This section is from the book "Canadian Banking Practice", by John T. P. Knight.
1. The business of the annual general meeting shall be to receive and consider the statement of receipts and disbursements, the balance sheet, and the report of the secretary, and of the auditors, to elect through the representatives or proxies of the members of the Association from among the chief executive officers (as defined by charter of incorporation) of the said members a president, four vice-presidents, and seventeen councillors, all of whom shall hold office until the next annual general meeting, or until their successors are appointed. Honorary presidents of the association, not exceeeding four in number, may also be elected who shall hold office until the next annual general meeting after their election.
At any annual general meeting of the association any business may be transacted.
2. At any special general meeting of the association only such business shall be transacted as is mentioned in the notice calling such special general meeting.
3. At any annual or special general meeting seven persons personally present and duly representing members of the association shall be a quorum for the choice of a chairman, and the adjournment of the meeting.
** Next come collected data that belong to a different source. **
4Hb-tantalum(IV) sulfide, under biaxial strain of +1.5% in the (0001) plane, other dimensions fixed by r2SCAN+D3(BJ) => average DOS within approximately ±0.4 eV of the Fermi level 0.530 states/eV per atom, strain energy per atom 6.649 meV/atom, mean in-plane stress (negative in compression) 3.644 GPa
Hg6S5Se [P31m] by B3PW91 (remark: doubtful: the run may have ended in a false, metastable or unconverged electronic or spin state) => calculated VBM–CBM gap 0.33 eV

First-principles data

r²SCAN gives K2NaAgF6 in Fm-3m an energy separation to the next valence band of the same spin of 0.00 eV. r²SCAN gives Ra2Cu2NpS5 in C2/m an energy separation to the next valence band of the same spin of 0.02 eV. r²SCAN gives NbV2Se4 in C2/m an energy separation to the next valence band of the same spin of 0.03 eV. r²SCAN+U predicts that LiMn(AsO4)(CO3) in P2_1 has an energy separation to the next valence band of the same spin of 0.02 eV. r²SCAN gives K2NaRuF6 in P2_1/c an energy separation to the next valence band of the same spin of 0.00 eV. r²SCAN+U gives CrPaSiO6 in P-31c an energy separation to the next valence band of the same spin of 0.19 eV. r²SCAN+U+rVV10 gives Tl2TiCl5 in Pmmm an energy separation to the next valence band of the same spin of 1.21 eV. r²SCAN+rVV10 predicts that Ba2Cu2PaSe5 in C2/m has an energy separation to the next valence band of the same spin of 0.61 eV.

First-principles data

| compound | space group | case | method | result | observed |
|---|---|---|---|---|---|
| rutile ZnF2 | P42/mnm | - | DFT-PBE | lattice parameter a 4.803 Å; cell length c 3.185 Å; calculated density 4.673 g/cc; avg. NN distance r_NN 2.067 Å; minimum first-shell coordination distance d_min of F 2.067 Å; longest center-to-vertex distance in the F coordination polyhedron 2.074 Å | a = 4.7, c = 3.13 Å (rutile), density 5 g/cm³ (298 K) |
| SiTeBr2 | C2/m, No. 12 | - | rVV10 | lattice parameter a 15.11 Å; b-axis lattice constant 3.424 Å; cell length c 9.812 Å; calculated density 4.551 g/cc; avg. NN distance r_NN 2.532 Å; conventional-cell β 114.9 degrees | - |
| SrCrIn4 | Cmcm, No. 63 | - | DFT-PBE | lattice parameter a 4.735 Å; b-axis lattice constant 17.78 Å; cell length c 7.526 Å | - |
| ordered W0.5Mo0.5SSe | P-6m2, No. 187 | (0001)-plane biaxial strain: +1.5% | PBE+D3(BJ) | lattice parameter a 3.262 Å; cell length c 12.35 Å; calculated density 7.323 g/cc; avg. NN distance r_NN 2.479 Å; minimum first-shell coordination distance d_min of W 2.533 Å; longest center-to-vertex distance in the W coordination polyhedron 2.533 Å | - |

No business shall be transacted at any general meeting unless the quorum requisite be present at the commencement of the business.
4. If within half an hour from the time appointed for the meeting a quorum is not present, the meeting, if convened upon requisition as aforesaid, shall be dissolved; but in any other case it shall stand adjourned to the same day in the next week, at the same time and place, and if at such adjourned meeting a quorum is not present, it shall be adjourned sine die.
5. Every question submitted to a meeting shall be decided, in the first instance, by a show of hands, and in the case of an equality of votes the chairman shall, both on show of hands and at the poll, have a casting vote in addition to the vote or votes to which he may be entitled as a chief executive officer of a member.
6. At any meeting, unless a poll is demanded by the chairman or by at least five executive officers, a declaration by the chairman that a resolution has been carried, or carried by a particular majority, or lost, or not carried by a particular majority, and an entry to that effect in the book of proceedings of the association shall be conclusive evidence of the fact without proof of the number or proportion of the votes recorded in favour of or against such resolution.
7. If a poll is demanded as aforesaid, it shall be taken in such manner and at such time and place as the chairman of the meeting directs.
8. The demand for a poll shall not prevent the continuance of a meeting for the transaction of any business other than the question on which a poll has been demanded.